The acclaimed British police procedural, about an anti-corruption unit in the U.K. police, had its sixth season run early last year and pulled in an average viewership of 15.4 million – making it the UK’s highest-rated TV drama in thirteen years.
However, there’s been no word in regards to when or even if a seventh season might go into production – the sixth season wrapped in a way it could serve as the show’s end. Dunbar, speaking with The Times of London, says it’s up to Mercurio in regards to what comes next, and it may not take the form of a six-episode series like previous seasons:
“There’s a big appetite for more ‘Line of Duty.’ It could be three or four episodes, I don’t think there’s going to be six for some reason. It might be two 90 minutes. But it’s all entirely down to Jed what the storyline is going to be. It’s a big ask for him.”
One thing is certain though, it’s that the sixth season met a mixed reception with its big reveal of a near decade-long mystery – the identity of ‘H’ – considered a bit underwhelming for a show built on genuine surprise reveals and twists. Dunbar defends the choices made, saying:
“It may not have been dramatically satisfying and I can understand why people went, ‘Oh my God!’ But it was a proper way to conclude, to show that actually some of the biggest stuff that happens is very simply an ordinary cop not passing on information because he’s been asked not to and that’s the one thing that can make a heist work.

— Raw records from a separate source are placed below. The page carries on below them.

Calculated properties

Experimentally, bulk Au (Fm-3m) has a band gap of 0 eV (a metal, no gap). Within RPBE, the (0001) surface of 4H-Au (P63/mmc) (16.8 Å film) is found to have a computed band-gap energy of 0.00 eV.
Within AM05, Ag2In3 (#164) (remark: doubtful: it includes the strain energy of another functional's geometry) is found to have a formation energy of 0.01 eV atom⁻¹.
Within rev-vdW-DF2, vanadium at the W position in WMoO6 (#6) (substitution level 1/4) is found to have a substitution energy of 1.43 eV.
Within PBE+D3(BJ), Sb at the Nb position (SbNb) (site 4 of 4) in Nb4Se7Te (#156) (substitution level 1/12) is found to have a unit-cell parameter a of 3.487 Å, a lattice parameter c of 24.77 Å, a mean distance between the dopant and its 6 nearest neighbours of 2.806 Å and a change in average atomic volume of 2.233 %.
Within DFT-PBE, the (100) surface of FeB-type ZrSi (thickness t = 13.9 Å) is found to have a density of states N(E) averaged over approximately E_F ± 0.2 eV of 0.527 states/eV per atom.
Experiment gives GeO2 (P42/mnm) a volume of 9.21 Å³/atom (diffraction). GeO2 (#194) was studied in DFT (LDA), where its average volume per atom equals 21.0 Å³/atom.
Within DFT (r2SCAN), a (110) thin film of LiAlF4 (~9 Å thick) is found to have an ionization potential of 10.14 eV.
Within SCAN, the (001) surface of rock-salt MgSe (thickness t = 13.6 Å) is found to have an EA of 3.13 eV.
SnGeSi10 (Pm) was studied in DFT-PBE (remark: doubtful: it includes the strain energy of another functional's geometry), where its E_mix (ref. GeSi5 and SnSi5, both P2/m) equals 0.668 meV atom⁻¹.
Within DFT-PBE, a (0001) thin film of Ti3In (about 7 Å thick, with tin in place of the outermost indium) is found to have a density of states N(E) averaged over approximately E_F ± 0.2 eV of 1.268 states/eV per atom, a spin polarization P close to the Fermi level of -4.89 % and a largest local magnetic moment (spin contribution) of 0.785 Bohr magnetons.
Ti substituting for Mn in MnGaGe (P4/nmm) (12.5% Ti) was studied in DFT-PBE, where its unit-cell parameter a equals 3.959 Å, its lattice parameter c equals 5.980 Å, its mean distance between the dopant and its 12 nearest neighbours equals 2.719 Å and its change in average atomic volume equals 2.569 %.
Within PBEsol+D3(BJ), a neutral Al interstitial (Al_{i}) in In7AlN8 (#111) (32-atom supercell, elemental reference states) (remark: doubtful: it includes the strain energy of another functional's geometry) is found to have an E_form of 1.76 eV.
Within PBEsol+D3(BJ), Si at the P position (SiP) (site 3 of 3) in Ga4Al2P3As3 (#156) (substitution level 1/9) is found to have a substitution energy of 1.80 eV.
Within DFT-PBE, a (10-10) thin film of AlCu (t_film ≈ 7 Å, surface ∥ parent {211}_cubic, outermost Cu → Ni) is found to have a work function φ of 4.29 eV.
The (010) surface of TaNbWC3 (Imm2) (4.4 Å film) was studied in DFT-PBE, where its average nearest-neighbour interatomic distance equals 2.134 Å, its height difference between the highest and lowest nuclei in the film equals 2.346 Å and its shortest interatomic distance equals 2.035 Å.
Within DFT-PBEsol, the (11-20) surface of Li2NbBiO6 (#148) (thickness t = 7.8 Å) is found to have an average nearest-neighbour interatomic distance of 1.938 Å, a height difference between the highest and lowest nuclei in the film of 7.126 Å and a shortest interatomic distance of 1.769 Å.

Simulation summary

the (211) BaCd12Mg3Te16 surface [I-43m] was studied in r2SCAN, where its surface energy per unit area equals 0.39 J m⁻².

α-Dy2S3 was studied in HSE06 (remark: 4f levels left out), where its calculated energy band gap equals 1.30 eV. Experimentally, it has a band gap of 1.77 eV (orthorhombic).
When titanium orthosilicate (C2) (+0.5% (001) biaxial strain) is calculated with WC, the volume is 20.7 Å³ per atom.

When intermetallic Cu2Al3 (P-3m1) (-1.6% (0001) biaxial strain) is calculated with PET-OMat-S (machine-learned potential), the volume is 14.5 Å³ per atom.

When sinoite (disilicon dinitride oxide) (-1% (001) biaxial strain) is calculated with DFT (LDA), the volume is 11.5 Å³ per atom. As measured, unstrained Si2N2O (Cmc21) has a volume of 11.82 Å³/atom (diffraction).

When the lead mercury telluride PbHgTe2 (R-3m) is calculated with DFT-PBEsol, the volume is 30.0 Å³ per atom.

When Zr3Si3N8 (P-6) is calculated with PET-MAD-S 1.6+D3(BJ) (machine-learned potential), the volume is 13.3 Å³ per atom.

We ran PET-OMat-S (machine-learned potential) on intermetallic PdFe2 (Fmmm) and found that its volume is 13.2 Å³ per atom.

We ran r²SCAN+rVV10 on the lead mercury selenide PbHgSe2 (P3m1) and found that its volume is 33.5 Å³ per atom.

We ran DFT-PBE on Ni2AsSb (P-6m2) (at 8 gigapascals) and found that its volume is 15.2 Å³ per atom.

When Hf2TiN3 (P-3m1) (-3% biaxial strain in the (0001) plane) is calculated with CHGNet 0.3.0 (machine-learned potential), the volume is 10.8 Å³ per atom.

When the vanadium tungsten silicide VW4Si10 (I4/mmm) (+1% (100) biaxial strain) is calculated with PET-OMAD-S (machine-learned potential), the volume is 13.4 Å³ per atom.

When the rubidium gold telluride RbAuTe2 (P6_3/mmc) is calculated with DFT-r2SCAN, the volume is 33.5 Å³ per atom.

When the copper cadmium tin oxide CuCdSnO3 (P4mm) is calculated with r²SCAN+D3(BJ), the volume is 13.0 Å³ per atom.

When Na2O (Pn-3m) is calculated with WC, the volume is 20.8 Å³ per atom. Experimentally, Na2O (Fm-3m) has a volume of 14.25 Å³/atom (diffraction).

When the iron cobalt nickel silicide Fe2Co6NiSi3 (I4/mmm) (uniaxially strained by -1% along [100]) is calculated with MACE-MPA-0 (machine-learned potential), the volume is 10.9 Å³ per atom.

When fluorite-type cobalt disilicide (Fm-3m) is calculated with optB88-vdW, the volume is 12.9 Å³ per atom. When it is measured, the volume is 12.87 Å³/atom (diffraction).

We ran DFT-r2SCAN on zinc blende gallium phosphide (F-43m) (uniaxially strained by -1% along [110]) and found that its volume is 20.1 Å³ per atom. In the lab, unstrained GaP (F-43m) shows a volume of 20.24 Å³/atom (diffraction).

When K2NiF4-type strontium orthostannate (I4/mmm) (-0.75% (001) biaxial strain) is calculated with rigid-ion Morse (force field), the volume is 14.9 Å³ per atom.

When PbSi2N4 (Cc) is calculated with PET-OMAD-S (machine-learned potential), the volume is 11.9 Å³ per atom.

We ran PET-OMAD-S (machine-learned potential) on HfTiGeSi3 (C2) and found that its volume is 15.3 Å³ per atom.

We ran DFT-PBEsol on GeSi3 (P2/m) (-2.4% (100) biaxial strain) and found that its volume is 19.9 Å³ per atom.

When the thallium yttrium sulfide TlYS2 (R-3m) is calculated with RPBE, the volume is 27.7 Å³ per atom.

We ran DFT-PBE on the cadmium zinc sulfide CdZn3S4 (Cm) (at 12 gigapascals) and found that its volume is 18.8 Å³ per atom.

When SiGe (Cm) (+3.6% biaxial strain in the (001) plane) is calculated with DFT-PBEsol, the volume is 22.5 Å³ per atom.

We ran EAM (force field) on hcp ruthenium (-1% (0001) biaxial strain) and found that its volume is 13.4 Å³ per atom. Measurements on unstrained Ru (P63/mmc) find a volume of 13.55 Å³/atom (diffraction).

We ran DFT-r2SCAN on the hafnium titanium nitride HfTiN2 (P-6m2) and found that its volume is 10.6 Å³ per atom.

When Hf5S6Se4 (P-3m1) (P-3m1-ordered, unlike-pair fraction 10%) is calculated with PBE+D3(BJ), the volume is 22.6 Å³ per atom.

When Ta4CN3 (Cmmm) is calculated with SevenNet-0 (machine-learned potential), the volume is 11.0 Å³ per atom.

We ran PET-OMat-S+D3(BJ) (machine-learned potential) on the magnesium zinc oxide MgZn3O4 (Cm) and found that its volume is 12.1 Å³ per atom.

When YSc2In2N5 (R-3m) (-0.5% biaxial strain in the (0001) plane) is calculated with MACE-MPA-0 (machine-learned potential), the volume is 12.6 Å³ per atom.

We ran DFT-r2SCAN on otavite (cadmium carbonate) and found that its volume is 11.5 Å³ per atom. When CdCO3 (R-3c) is measured, the volume is 11.39 Å³/atom (diffraction).

We ran MACE-MPA-0+D3(BJ) (machine-learned potential) on Al2Ga6Te3Se3S2 (Pm) and found that its volume is 25.8 Å³ per atom.

We ran DFT-PBE on V2Ni2Pb (Pmc21) and found that its volume is 14.8 Å³ per atom.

Nobody knew what ‘Line of Duty’ was going to be. When you’re writing series two, you might start thinking, ‘This could go to three or four’ – but six. And it’s very difficult to introduce a new character, a Mr. Big at the end of the sixth season. You realise that it has to be somebody we’ve already seen – it can’t be somebody from absolutely nowhere. So it was a tricky place to be in.”
Before now Mercurio has offered no updates in regards to any more potential “Line of Duty,” but Dunbar says he, Mercurio and his two co-stars Martin Compston and Vicky McClure are meeting again at the end of the month, at which time we might hear something.
Dunbar will next be seen in ITV’s “Ridley” which premieres on August 28th.